Even with that lifetime of preparation, Mr. Oland reached out for help not long after becoming Moosehead’s president. “I knew I needed some kind of mentorship or coaching vehicle,” he says.
“There’s a time in people’s lives and careers where they think, ‘Boy, I just need to know more,’ ” says Mike Mallory, a Fredericton Chair of TEC Canada, a leadership development organization for business leaders and entrepreneurs. Mr. Oland joined Mr. Mallory’s group seven years ago. “There are a lot of people in the position Andrew was in. They’re reaching out for something to sharpen their own skills.”
Once a month, Mr. Oland meets with a group of TEC peers for a day-long session. Over the years, the members become intimately familiar with the highs and lows of each other’s businesses. That closeness allows them to constructively challenge each other about how they’re working, and what they could do better. In a room filled with top dogs, Mr. Mallory says, “egos have to be left at the door.”
Mr. Oland relishes that honest environment and how it has pushed him to improve. “I’m fortunate that I’ve been exposed to a number of great leaders,” he says, “and the best leaders ask the best questions. I’m trying to ask better questions.

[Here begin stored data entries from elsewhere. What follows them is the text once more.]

DFT results

We ran DFT-PBEsol on a single Ru adatom on the Ru_0.75Si_0.25 surface alloy on Ru(0001) (alloyed in the top layer only) (remark: the same calculation in r2SCAN+rVV10 missed its lab check on metal adatoms; the added element's arrangement is assumed) and found that its adatom adsorption energy, E_ads = E(slab+atom) − E(slab) − E(atom) is -6.453 eV.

Calculated properties

EAM (force field) gives trigonal Fe3Co3Ni2Pd [P31m, No. 157] a shear modulus (Hill average) of 48.68 GPa, a Young's modulus (Hill average) of 131.8 GPa, a highest zone-centre vibration of the computed cell of 265.1 cm⁻¹ and an energy of mixing from FeCoPd and FeCoNi in the P3m1 structure of 6.880 meV/atom. DFT (PBEsol) gives rhombohedral Hg5SSe2Te2 [R3m, No. 160] a lattice constant a of 4.406 Å, a lattice constant c of 54.06 Å, a density of 7.938 g/cm³, a mean distance to the nearest neighbour of 2.667 Å and a shortest distance between two atoms of 2.552 Å. PET-OMat-S (machine-learned potential) gives the (101) surface of AlIn [P4/mmm] (10.3 Å film) a surface energy of 0.26 J/m2. DFT-LDA gives a neutral missing In atom (V_In) (next to 4 P) in orthorhombic In6P5As [C222, No. 21] (simulation box of 24 atoms) (remark: doubtful) a net spin moment of the cell of 0.001 μB and a largest spin moment on one atom of 0.001 μB. vdW-DF-cx gives a sheet of rhombohedral Bi2Te3 [R-3m, No. 166] (3-layer) a calculated band gap of 0.45 eV. As measured, Bi2Te3 (rhombohedral tetradymite, R-3m) has a band gap of 0.14 eV (film, 10 layers, 300 K, ARPES). r2SCAN+rVV10 predicts that the (10-10) surface of wurtzite GaSb [P63mc] (15.2 Å film) (remark: doubtful: it includes the strain energy of another functional's geometry) has a surface energy of 0.59 J/m2. DFT (r2SCAN) gives monoclinic TiSiO4 [C2/m, No. 12] a volume of 10.0 Å³/atom. DFT (PBEsol) gives the (100) monoclinic MgSiO3 surface [C2/m, No. 12] (18.5 Å thick layer) an electron affinity of 3.31 eV.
DFT results

[phonons alone in r2SCAN, at 300 K] Ta5W5Mo2 (P4/mmm, #123): electron λ_mfp (300 K, r2SCAN) = 19.6 nm
[phonons alone in r2SCAN, at 300 K] La3HgO2 (Immm, #71): electron λ_mfp (300 K, r2SCAN) = 3.8 nm
[phonons alone in r2SCAN, at 300 K] Sc2Cd3In3 (Pmmm, #47): electron λ_mfp (300 K, r2SCAN) = 11.6 nm
[phonons alone in r2SCAN, at 300 K] Y3Cu6Sn5 (Immm, #71): electron λ_mfp (300 K, r2SCAN) = 9.8 nm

One of the things leaders need to do, and this is where questions become important, is develop trust. Familiarly and accessibility help do that.”
He says: “I learn so much from my TEC colleagues as well as the resource speakers who come in to do workshops for our group. Recently, Craig Weber spoke to the group regarding increasing an organization’s conversational capacity. Weber provided a series of questions CEOs can ask to ensure topics are being fully explored by a team ‒ most worthwhile.”
“Often, when discussing a subject, we will go back years to a TEC speaker to reinforce or reference a point,” he adds.
Leadership in action
Back at Moosehead HQ, Mr. Oland makes it a point to make daily visits to different parts of the brewery. His walkabouts, he says, aren’t about glad-handing. They’re about getting ideas and making changes.
It was during a visit to HR, for example, that an employee made a simple suggestion for smoothing the “cumbersome process” of Mr. Oland having to approve every new hire: Now, the VP approves the hires, and Mr. Oland is just Cc’d. He’s in the loop, and he doesn’t need to do anything unless he has an issue. “Now, it’s usually just another e-mail that I can read and delete,” he says.
In 2011, Moosehead launched a $30-million expansion and upgrade of its Saint John facilities, even though the beer industry was going through a dreadful sales slump. The expansion, he says, was yet another example of keeping an eye on the long term. In the words of the company’s current ad campaign, launched in anticipation of Moosehead’s upcoming 150th birthday: Outlast.
“I’ve learned the importance of having a simple message and repeating it,” Mr. Oland says. “What are we trying to accomplish? Why is it important? Folks are busy. They have a lot on their minds. They’re not always focused on what’s being said, so it needs to be repeated. The message may not be delivered in the same way, but it’s saying the same thing.
“One of the messages I’ve talked a lot about since I’ve been president is the importance of safety — and we’ve seen a significant improvement in our frequency and severity numbers.” He says Moosehead recently celebrated a company first: more than 12 months without a single lost-time incident.
“That’s not just because of me. When the leader of an organization talks about something on a consistent basis, the organization sees that is important,” he says.
It’s no coincidence that Mr. Oland and his brothers had other careers before joining the Moosehead executive. “That was my father’s rule,” he says. “After your postsecondary education, you have to work somewhere else. There’s no fixed time period, but it can’t just be six months. It has to be a significant period of time.”
He adds: “It allows you to learn and to make mistakes, and to develop a confidence level — so when you come into the business, you’re bringing more to the table than just your last name.”